It seems that 2020 can bring us the breakthrough, and the first CBDC can go live. Where else than in the e-commerce king of the world, in China. As the Chinese DECP (Digital Currency/Electronic Payments) initiative is almost 5 years old, even the completely state-governed financial system has (or had) many issues regarding the development of this huge project. 
After postponing the implementation for many times, in May at many Chinese metropolis, like in Shenzhen and some parts of Bejing (where the 2022 Winter Olympics would take place) the E-Yuan is now ready to use. 


Right now only some companies and users can access the system but its already working. I have to tell you that a country wide implementation or a user base increase is not even mentioned anywhere yet.

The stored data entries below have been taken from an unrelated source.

Computed values

| compound | case | theory | remark | result |
|---|---|---|---|---|
| SiC (polytype 3C, space group F-43m, dopant As, C-site dopant occupancy 6.25%, concentration 3.0×10²¹ cm⁻³) | neutral dopants in a periodic supercell, undoped r2SCAN lattice parameters, without SOC | LAK on r²SCAN geometries | the same calculation in HSE06 missed its lab check | rigid-band conductivity effective mass of the pure host at the same free-electron density 0.419 m_e; rigid-band unscreened plasma energy of the pristine host at equal electron density 3.15 eV |
| Hf(OiPr)4 adsorbed on β-Si3N4(0001) with 6.0 F and 6.0 NH per nm² | molecular adsorption, coverage 0.67 nm⁻² | r²SCAN+rVV10 | - | deformation energy of the substrate 0.07 eV; adsorbate deformation energy 0.21 eV; interaction energy of adsorbate and substrate frozen in their adsorbed geometries -1.48 eV; ΔEc,nl on adsorption (nonlocal dispersion term) -0.79 eV |
| gaseous SiH2Br⁺ | singlet, cation of: bromosilyl radical | ωB97X-D3(BJ) | - | ZPE correction 0.465 eV |
| intermediate minimum on the reaction profile for Si–N scission by HF2⁻ in the water-solvated SiCN model cluster Si(NH2)3-N(CH3)2 | 3 further explicit waters, etchant at 1 mol/L, associative path; at this point: adduct | ωB97M-V/SMD//B3LYP-D4 | - | Wiberg bond index of the Si–N bond to the leaving group 0.38; IAO atomic charge at the Si centre 1.75 e; IAO atomic charge on the departing N atom -0.49 e; Wiberg bond index (WBI) for the new Si-F bond 0.47 |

Their hidden goal is probably to break the dollars hegemony in the worlds economy with this disruptive digital innovation.

On the contrary, one of the biggest country in the world is doing no less than issuing a government supervised and controlled digital currency which is exactly the opposite of the reason why the first cryptocurrency, Bitcoin was created. Some judge the E-yuan as it is another milestone for China to give the government bigger control with extending the Social Credit System even more. 

As the technical information about the currency is a well protected secret we do know that its based on some kind of Blockchain technology but in a really centralized way as the whole ledger is only available for the Chinese Central Bank. So its almost like printing paper money in a digital way. But this centralization would radically help to speed up and scale the system to be as seamless as possible. 

There are two main reason why the E-yuan could be a huge success. First, as Tencent and Alibaba two huge Chinese consortium already has a well developed digital payment system which process billions of transactions every day the government sometimes need to warn companies to accept the cash as well. Thanks to WeChat Pay and Alipay the cashless, facial recognition based technology is part of the everyday life of China so there will not be any issue accepting the use of E-yuan. 

The other reason why e-yuan can be accepted in many places are thanks to the government bans on other cryptocurrencies. In 2017, they banned the exchange of yuan to any cryptocurrency and after that they banned the mining too. They said these things are big risks for the economy while, the real reason is that cryptocurrencies would have been a way for people to sneak past the centralized control of China

Chinese officials say that the biggest risk for e-yuan is the Libra project developed by Facebook, but as the regulators in the US are slowing down that development process, e-yuan can have a huge impact on the world. 

An anonim economist, who worked on the development of e-yuan said: "This is an electronic money with Chinese characteristics." As the plans set the expectations really high the complete digital transformation in the payments industry is years away even in China. Their realistic goal is the have 10% of total transaction made on the e-yuan ecosystem in the upcoming years.